The die casting engineer is at the receiving end of customer venting when part quality suffers due to a lack of venting. Virtually all aluminum die castings dies require venting. This is related to the vaporization of the organic release agents used. These agents vaporize when the aluminum fills the cavity creating a gas barrier between the molten aluminum and the mold. This vaporization creates 500 psi (34 bar) gas pressures at the middle of the fast shot event. Vacuum can reduce that pressure by 15Psi (1 bar) but does not eliminate the need for rapid venting.

Vent elements with moving valves have a greater flow rate when open. This style is less popular because the larger flow rate is lost because the start of valve close must be triggered early to insure that the valve is closed before the molten metal arrives. Waffle style vents are the most popular. The lack of moving parts improves their reliability. The biggest challenge is choosing vent materials that resist exposure to molten aluminum without wear or soldering. As our industry develops a successful formula for structural body castings we see an evolution away from vacuum to waffle plates that are double the historic size and have H13 inserts for the first few waffles.

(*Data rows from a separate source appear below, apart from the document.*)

Te 7.546 -3.774 -12.75
S 5.649 -0.113 -11.576
S 13.224 -7.69 -11.411
S 9.109 0.143 -11.277
S 5.667 -7.623 -11.205
S 9.388 -7.416 -11.247
In 7.113 1.875 -11.078
In 7.606 -9.216 -11.034
In 7.433 -5.822 -10.919
In 7.473 -1.832 -10.871
S 1.747 0.391 -10.82
Te 11.242 -3.569 -10.015
Te 3.702 -3.706 -9.904
In 10.926 1.192 -9.626
S 8.101 -9.4 -8.592
S 7.146 1.781 -8.613
S 7.446 -5.606 -8.444
S 7.508 -1.885 -8.432
In 9.209 -3.806 -8.196
In 1.648 -3.724 -8.101
In 5.775 -3.738 -8.13
Te 3.754 0.06 -7.398
Te 3.459 -7.257 -7.258
Te 11.987 0.054 -7.042
S 5.45 -3.591 -5.68
In 3.378 -9.398 -5.578
S 1.717 -3.573 -5.551
In 3.612 -1.85 -5.511
In 3.773 -5.396 -5.285
Te 7.872 -0.11 -4.952
S 3.865 -1.807 -3.035
In 3.154 0.228 -1.779

In in place of one Te atom (In21S20Te9, charge -1), loosely relaxed in r2SCAN+rVV10:
50
Lattice="0 0 -10.926 11.2949 3.765 -5.463 3.765 -11.2949 -5.463" pbc="T T T"
In 13.351 -3.803 -19.113
Te 11.158 -7.554 -18.144
S 13.145 -3.851 -16.645
S 9.457 -3.752 -16.625
In 11.341 2.115 -16.457
In 11.242 -5.528 -16.308
In 11.334 -2.076 -16.342
Te 7.634 -7.506 -15.399
S 3.788 -9.389 -13.989
In 13.284 -7.678 -13.991
S 11.264 1.857 -13.96
S 3.781 -5.72 -13.884
S 11.389 -5.704 -13.884
S 11.276 -1.821 -13.881
In 5.534 -7.571 -13.67
In 9.524 0.025 -13.661
In 9.707 -7.515 -13.558
In 5.37 -0.026 -13.567
Te 7.56 -3.766 -12.67
S 13.22 -7.572 -11.336
S 1.857 0.053 -11.314
S 5.727 -7.599 -11.196
S 9.335 0.066 -11.188
In 3.784 -11.251 -11.116
S 9.428 -7.47 -11.099
S 5.639 -0.067 -11.108
In 7.527 -5.83 -10.878
In 7.54 -1.705 -10.875
In 7.654 -9.25 -10.825
In 7.407 1.719 -10.823
Te 11.292 -3.805 -9.989
Te 3.746 -3.747 -9.986
S 7.569 -9.399 -8.388
S 7.498 -5.616 -8.412
S 7.545 -1.932 -8.413
S 7.487 1.841 -8.382
In 5.792 -3.757 -8.17
In 9.251 -3.791 -8.164
In 1.697 -3.735 -8.173
Te 3.641 -7.45 -7.25
Te 11.449 -0.051 -7.233
Te 3.91 0.029 -7.224
S 5.609 -3.772 -5.703
S 1.911 -3.675 -5.709
In 3.731 -9.626 -5.566
In 3.732 -5.443 -5.413
In 3.818 -1.997 -5.386
Te 7.44 -0.044 -4.479
S 3.699 -1.851 -2.956
In 1.791 0.096 -3.042

In in place of one Te atom (In21S20Te9, charge -3), relaxed in r2SCAN+rVV10:
50
Lattice="0 0 -10.926 11.2949 3.765 -5.463 3.765 -11.2949 -5.463" pbc="T T T"
In 13.316 -3.845 -19.028
Te 11.122 -7.427 -18.027
In 11.31 2.015 -16.67
S 13.155 -3.757 -16.604
S 9.387 -3.717 -16.607
In 11.262 -1.672 -16.479
In 11.257 -5.324 -16.22
Te 7.554 -7.504 -15.396
S 11.332 1.676 -14.165
S 3.767 -9.428 -13.895
In 13.243 -7.541 -13.867
S 3.746 -5.738 -13.873
S 11.275 -5.633 -13.797
S 11.249 -2.024 -13.685
In 9.612 -0.139 -13.705
In 5.479 -7.596 -13.636
In 9.654 -7.495 -13.603
In 5.434 0.006 -13.61
Te 7.461 -3.771 -12.658
S 1.888 0.01 -11.253
S 5.712 -7.597 -11.167
S 13.199 -7.535 -11.23
S 9.323 0.058 -11.228
S 9.391 -7.487 -11.13
S 5.67 0.002 -11.137
In 7.514 -5.834 -10.873
In 7.52 -1.685 -10.888
In 7.614 -9.266 -10.819
In 7.484 1.774 -10.824
In 11.27 2.825 -10.541
Te 3.797 -3.911 -9.991
Te 11.288 -3.82 -9.948
S 7.584 -9.413 -8.391
S 7.527 -5.637 -8.411
S 7.527 -1.948 -8.433
S 7.465 1.896 -8.378
In 1.669 -3.993 -8.248
In 5.81 -3.795 -8.155
Te 11.339 0.74 -8.151
In 9.269 -3.793 -8.101
Te 3.827 -7.536 -7.18
Te 3.961 0.012 -7.202
S 1.967 -3.762 -5.779
S 5.612 -3.771 -5.695
In 3.774 -9.695 -5.457
In 3.774 -5.489 -5.399
In 3.766 -2.018 -5.381
Te 7.496 -0.051 -4.508
In 1.798 -0.011 -2.956
S 3.816 -1.866 -2.944

In in place of one Te atom (In21S20Te9, charge +2, atomic moments summing to 0.6 μB), relaxed in r2SCAN+rVV10:
50
Lattice="0 0 -10.926 11.2949 3.765 -5.463 3.765 -11.2949 -5.463" pbc="T T T"
In 13.325 -3.785 -19.141
Te 11.23 -7.537 -18.275
S 13.146 -3.795 -16.662
S 9.443 -3.788 -16.629
In 11.306 -5.523 -16.441
In 11.276 -2.14 -16.289
In 11.403 2.223 -16.279
Te 7.555 -7.34 -15.557
S 3.773 -9.341 -14.079
S 11.515 -5.829 -13.999
S 3.718 -5.657 -13.872
S 11.259 -1.707 -13.852
In 5.488 -7.493 -13.768
S 11.346 2.013 -13.828
In 12.899 -7.938 -13.709
In 9.528 -7.385 -13.669
In 5.515 0.072 -13.719
In 9.59 0.203 -13.624
Te 7.67 -3.68 -12.696
S 13.213 -7.578 -11.275
S 5.707 -7.529 -11.305
S 5.659 -0.056 -11.254
S 1.82 0.195 -11.348
S 9.383 -7.465 -11.211
S 9.339 0.234 -11.1
In 7.57 -9.225 -11.046
In 7.51 -5.78 -10.933
In 7.257 1.816 -10.916
In 7.532 -1.704 -10.828
Te 3.735 -3.73 -9.968
Te 11.283 -3.716 -10.032
In 11.213 1.585 -9.562
S 7.395 -9.546 -8.597
S 7.525 -5.648 -8.46
S 7.541 -1.939 -8.388
S 7.194 1.793 -8.449
In 5.815 -3.824 -8.195
In 9.256 -3.812 -8.195
In 1.712 -3.645 -8.14
Te 3.867 0 -7.371
Te 3.49 -7.329 -7.341
Te 11.841 0.054 -7.048
S 5.576 -3.831 -5.737
In 3.637 -9.454 -5.636
S 1.87 -3.513 -5.61
In 3.961 -1.95 -5.485
In 3.674 -5.443 -5.375
Te 7.596 0.166 -4.559
S 3.998 -1.943 -3.012
In 2.112 -0.266 -2.857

This is related to the fast (6 m/s) fill speeds and hot metal temperatures. Thin wall castings with long fill path lengths use faster shot speeds like the big magnesium dash panel frame castings.

This post is not about the best way to remove rusted in bolts that retain the inserts in the holder. Die casters who are running dies that are constructed using metric bolts have enough practice to teach me more efficient ways. The hot steamy die cast running environment is perfect for generating enough rust to seize a bolt in one casting run

In North America most die casters still use coarse thread cap screws to secure inserts within the holder. This is because they spin free even when rusted in. Yes it is going to take a 10 ft pipe and possibly lifting with the crane. This is more time efficient than drilling. My first experience with metric bolts was a European transfer die. Converting this die to US coarse bolts was the right answer for a single die. Converting an entire plant of metric secured dies is cost prohibitive.

I did not know of a good solution until I worked building Japanese designed excavators. They use soft Loctite on all bolts because it becomes impossible to drill out rusted in metric bolts in the field when service is required. The same Loctite is effective on preventing metric bolt seizing in die cast dies

All gates are not created equal. The flow from some gates is blocked by the shape of the casting in front of them. In the attached example the center gate was effectively blocked by a step in the part shape in front of it. The simulation appears to allow metal to enter the part through the center gate. A short shot demonstrated that this was not true. The process was fixed by a tuning of the casting shape

Gates are effective when 50 mm of straight air path exist in front of them. #Soldering and #erosion occur when this is not true.